**EXCERPTED TEXT**

Advertisement
If you have a new account but are having problems posting or verifying your account, please email us on hello@boards.ie for help. Thanks :)
Hello all! Please ensure that you are posting a new thread or question in the appropriate forum. The Feedback forum is overwhelmed with questions that are having to be moved elsewhere. If you need help to verify your account contact hello@boards.ie
Hi there,
There is an issue with role permissions that is being worked on at the moment.
If you are having trouble with access or permissions on regional forums please post here to get access: https://www.boards.ie/discussion/2058365403/you-do-not-have-permission-for-that#latest

password algorithms

  • 10-03-2007 6:16pm
    #1
    Closed Accounts Posts: 1,567 ✭✭✭


    ;
    ; ok, this probably won't interest many, but i believe its interesting, in terms of password algorithm design.

**DIRECTIONS FOR THIS TASK**
Using the forum thread on password algorithms, explain in one or two sentences why the notice that begins "Hello all!" asks people to post new threads or questions in the appropriate forum.

**SUPPLIED RECORDS**
ML estimates for known or invented materials.

With ML-r²SCAN, we obtain for a Nb3Cu electrode on a-SiO2 (remark: a learned potential made the glass; this method failed a lab check) an EWF of 4.00 eV. With ML-r²SCAN, we obtain for a neutral missing Cu atom (V_Cu) in Mg2Cu2Fe intermetallic [P4/mbm] (Cu-rich chemical potentials) a formation energy E_f of 0.68 eV. With ML-DD-RSH-CAM, we obtain for a substitutional Al impurity at the Ge site (Al_Ge) in ordered Ge0.125Si0.875 [P-43m] (remark: further charges may be stable) an acceptor level (0/1−) above Ev of 0.02 eV. With ML-r²SCAN, we obtain for the barium zinc carbide Ba2Zn2C [C2/m] a G of 10.2 GPa. With ML-r²SCAN, we obtain for NaPt2 intermetallic [Fd-3m] an electrical resistivity at 300 K of 16.1 uOhm cm. Calculations on the (010) facet of cesium scandium fluoride CsScF4 [Cmcm] with ML-r2SCAN+rVV10 yield an E_vac − E_VBM of 7.01 eV. Calculations on the H interstitial (H_i) in tantalum iridium germanide TaIrGe [F-43m] with an ML model of the study of a defect (r2SCAN, against HSE06's band edges) (remark: further charges may be stable) yield a defect formation energy for a midgap Fermi level, minimized over the allowed atomic chemical potentials of 1.61 eV. With ML-r²SCAN, we obtain for an Y2Ba2Te2Se3S2(12-31) slab [P32] a specific surface energy of 0.39 J m⁻². Calculations on Zr2Co2Zn intermetallic [P4/mbm] with ML-r²SCAN yield a G of 51 GPa. With ML-r2SCAN+rVV10, we obtain for SrCaTbBi3SO11 [P4/nmm] (remark: 4f levels left out) a predicted band gap of 1.51 eV. With ML-DD-r2SCANH, we obtain for the lithium scandium sulfide LiScS2 [R-3m] a predicted band gap of 2.99 eV. With ML-r²SCAN, we obtain for amorphous Si75Nb16In9 oxynitride with 44% N (remark: a learned potential made the glass) a DC dielectric constant of 9.3. Calculations on the lanthanum cerium fluoride LaCeF6 [Amm2] with ML-r2SCAN+U yield a G of 38.3 GPa. Calculations on the MgCu2/CdS(0001) interface with ML-r²SCAN yield a γ_int of -0.52 J m⁻². With ML-r²SCAN, we obtain for the (01-15) facet of thallium titanium sulfide TlTi4S8 [R-3m] a vacuum work function of 5.07 eV. With ML-r²SCAN, we obtain for the (11-20) facet of barium platinum oxide Ba4PtO6 [R-3c] (from the bulk band edges) an E_vac − E_VBM of 2.82 eV.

Task: estimate the ML-r2SCAN+rVV10 result for a film of FeAl3Si2 (110) on Si (111) (remark: this method failed a lab check).
Answer: interfacial work of separation 2.58 J m-2

Q: What does ML-r²SCAN give for the (011) surface plane of SrFe2S4 (Cccm)?
A: The ionization energy is 6.08 eV.

Q: What does ML-r2SCAN+rVV10 give for a film of Nb6C5 (021) on Fe2O3 (0001) (remark: this method failed a lab check)?
A: The interfacial work of separation is 2.95 J m-2.

Task: estimate the ML-r²SCAN result for the (01-12) surface plane of Nd2TeSe2 (P-3m1).
Answer: surface energy σ 0.45 J m-2

Q: What does ML-r2SCAN+rVV10 give for Im-3m Mo(110) on Fdd2 Au2O3(100) (remark: this method failed a lab check)?
A: The interfacial work of separation is 5.55 J m-2.

Task: estimate the ML-r²SCAN result for SiYON glass (31.8 at.% Si, 10 at.% Y, 17.5 at.% O and 40.7 at.% N) (remark: a learned potential made the glass).
Answer: εs 11.1

Q: What does ML-HSE06 give for WYSi (Fdd2)?
A: The estimated Eg is 0.00 eV.

Q: What does ML-r²SCAN give for Sr2InAu (P21/m)?
A: The unscreened plasma frequency is 2.98 eV.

# Neural-network predictions

- amorphous Hf67Si33: ML-DFT-r2SCAN (remark: a learned potential made the glass; the modulus is about 15% above a fully relaxed glass's) tensile modulus 145 GPa
- amorphous 51.2SiO2·14Y2O3·26.8MgO·7.9Sc2O3: ML-DFT-r2SCAN (remark: a learned potential made the glass) estimated band gap Eg including band-tail states 4.48 eV
- amorphous Sc2O3 on GaN: ML-r2SCAN with hybrid band edges (remark: a learned potential made the glass; this method failed a lab check) electron injection barrier 1.66 eV
- BiSiTe3 [#162], H interstitial (H_i), in the growth that favours it most: ML-r2SCAN+rVV10 with HSE06 band edges (remark: further charges may be stable) formation energy (EF = Eg/2) 1.52 eV
- amorphous 97SiO2·3MgO: ML-r2SCAN+rVV10 (remark: a learned potential made the glass) formation energy -2.97 eV/atom
- In0.25Al0.125Ga0.625As/ZnxCd1−xSe (x = 0.75) on GaAs(110): ML-HSE06 with spin–orbit coupling (remark: this method failed a lab check) electron barrier from In0.25Al0.125Ga0.625As into Zn0.75Cd0.25Se -0.08 eV
- a-HfSiO4 with a largely disordered Sc3Pt overlayer: ML-DFT-r2SCAN (remark: a learned potential made the glass) unrelaxed work of separation 3.59 J/m^2
- tetragonal CdAs2 (100) grown on α-W (110): ML-r2SCAN+rVV10 (remark: this method failed a lab check) work of separation 2.71 J/m^2
- Te7SeO16 [#32], (001) slab, from the bulk band edges: ML-r2SCAN+rVV10 ionization potential 6.74 eV
- Na2Ag2B2O5 [#63], at 300 K: ML-DFT-r2SCAN isotopically pure κph 1.59 W/m-K
- TiSbO2 [#33]: ML-DFT-r2SCAN formation energy -2.26 eV/atom
- Sr3La2O6 [#139], (101) slab, from the bulk band edges: ML-DFT-r2SCAN ionization potential 3.96 eV
- Ca2P2O7 [#2], Ca diffusion via vacancies, ion charge: 2, path: the easiest: ML-r2SCAN on a learned potential's paths migration energy ΔEm 1.61 eV
- SrPr2Sc2O7 [P21]: ML-DFT-HSE06 (remark: 4f levels left out) estimated Eg 5.62 eV
- Ag2SnSe2S [#36]: ML-evGW0 estimated Eg 0.82 eV
- hexagonal Zr (10-10)/rhombohedral CuInO2 (01-12) Schottky contact: ML-r2SCAN+rVV10 with HSE06 band edges (remark: this method failed a lab check) n-type Schottky barrier height 0.11 eV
# Predictions of a model fitted to DFT for possibly hypothetical materials (not simulated directly)

When melt-quenched amorphous (BaO)<sub>0.541</sub>(Al<sub>2</sub>O<sub>3</sub>)<sub>0.176</sub>(SiO<sub>2</sub>)<sub>0.141</sub>(SrO)<sub>0.141</sub> is calculated with ML-r2SCAN+rVV10 (remark: a learned potential made the glass), the tensile modulus is 55 GPa.

When the In<sub>x</sub>Al<sub>1−x</sub>As (x = 0.4375)/In<sub>0.3125</sub>Al<sub>0.6875</sub>As<sub>0.3125</sub>P<sub>0.6875</sub> heterojunction on a (001) InP substrate is calculated with ML-HSE06 with spin–orbit coupling (remark: this method failed a lab check), the ΔE<sub>v</sub> (In<sub>0.4375</sub>Al<sub>0.5625</sub>As relative to In<sub>0.3125</sub>Al<sub>0.6875</sub>As<sub>0.3125</sub>P<sub>0.6875</sub>) is 0.15 eV.

We ran ML-r2SCAN+U on Cu3BaO4 in C2/c and found that its bulk modulus K is 97 GPa.

When Br<sub>2</sub>Cd<sub>2</sub>Mn<sub>4</sub>Sn in P-3m1 is calculated with ML-r2SCAN, from the Fermi surface, the average unscreened plasma frequency is 2.65 eV.

We ran ML-r2SCAN+rVV10 on AlBiSn<sub>2</sub> in P3m1 and found that its shear modulus G is 18.9 GPa.

We ran ML-r2SCAN+rVV10 on AgBi<sub>3</sub>GeSbSr<sub>4</sub> in P31m and found that its ΔE<sub>f</sub> is -0.83 eV per atom.

We ran ML-r²SCAN on Cu<sub>2</sub>MgSe<sub>4</sub>Si in I-42m and found that its ΔE<sub>f</sub> is -0.63 eV per atom.

When monolayer MoSSe (Se side down) on Ga(010) is calculated with ML-r2SCAN+rVV10, the unrelaxed interfacial cleavage energy is 0.38 J m⁻².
In<sub>0.625</sub>Ga<sub>0.375</sub>As<sub>0.9375</sub>P<sub>0.0625</sub>–CdS heterointerface, strained to InP (001) / ML-HSE06+SOC (remark: this method failed a lab check) / band offset CBM(CdS) − CBM(In<sub>0.625</sub>Ga<sub>0.375</sub>As<sub>0.9375</sub>P<sub>0.0625</sub>) 0.1 eV
a-SiO<sub>2</sub>/a-HfO<sub>2</sub> interface with Sr–Mg oxide interlayer (cation ratio 75:25) / ML-r²SCAN (remark: a learned potential made the glass; this method failed a lab check; the HfO2 is largely crystalline) / threshold voltage shift -1.01 V
a-Ge<sub>30</sub>Te<sub>35</sub>Se<sub>35</sub> (at.%) / ML-r²SCAN (remark: a learned potential made the glass) / static dielectric constant 15
Pr2Nd4ZnNi6Te2 in Pm / ML-r²SCAN / plasma energy 2.3 eV
In<sub>0.5</sub>Ga<sub>0.5</sub>As–In<sub>0.5</sub>Al<sub>0.5</sub>As<sub>0.375</sub>P<sub>0.625</sub> heterointerface, strained to InP (001) / ML-HSE06+SOC (remark: this method failed a lab check) / band offset CBM(In<sub>0.5</sub>Al<sub>0.5</sub>As<sub>0.375</sub>P<sub>0.625</sub>) − CBM(In<sub>0.5</sub>Ga<sub>0.5</sub>As) 0.7 eV
Ge<sub>3</sub>N<sub>4</sub> (10-10)/MgV<sub>2</sub>O<sub>6</sub> (001) / ML-r2SCAN+rVV10 with HSE06 band edges / band offset VBM(Ge<sub>3</sub>N<sub>4</sub>) − VBM(MgV<sub>2</sub>O<sub>6</sub>) 1.8 eV
tetragonal Mg<sub>2</sub>Mn<sub>3</sub>CdSe<sub>6</sub> (magnesium manganese cadmium selenide) in I4<sub>1</sub>/amd / ML-r²SCAN / heat of formation -1.1 eV per atom
NdN (100)/Si (100) / ML-r2SCAN+rVV10 with HSE06 band edges (remark: 4f levels left out) / band offset VBM(NdN) − VBM(Si) -0.4 eV
orthorhombic ordered Hf<sub>6</sub>MgAl<sub>1.5</sub>Ga<sub>0.5</sub>N<sub>3</sub> in Cmcm, (010)-oriented surface / ML-r²SCAN / WF 3.5 eV
cubic SiC in F-43m, Sn interstitial (Sn<sub>i</sub>) / an ML model of the study of a defect (r2SCAN, against HSE06's band edges) (remark: further charges may be stable) / defect formation energy E<sub>f</sub> (E<sub>F</sub> at midgap, most favorable chemical potentials) 8.5 eV
orthorhombic Eu-Al-V-W compound Eu<sub>7</sub>Al<sub>15</sub>V<sub>15</sub>W<sub>2</sub> in Amm2 / ML-GGA-PBEsol / electrical resistivity at 300 K 171 μΩ cm
hexagonal HfTaP<sub>2</sub> (hafnium tantalum phosphide) in P6<sub>3</sub>/mmc / ML-r²SCAN / heat of formation -1.1 eV per atom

**RESPONSE BELOW**
The Feedback forum is overwhelmed with questions that are having to be moved elsewhere, so people are asked to post in the appropriate forum.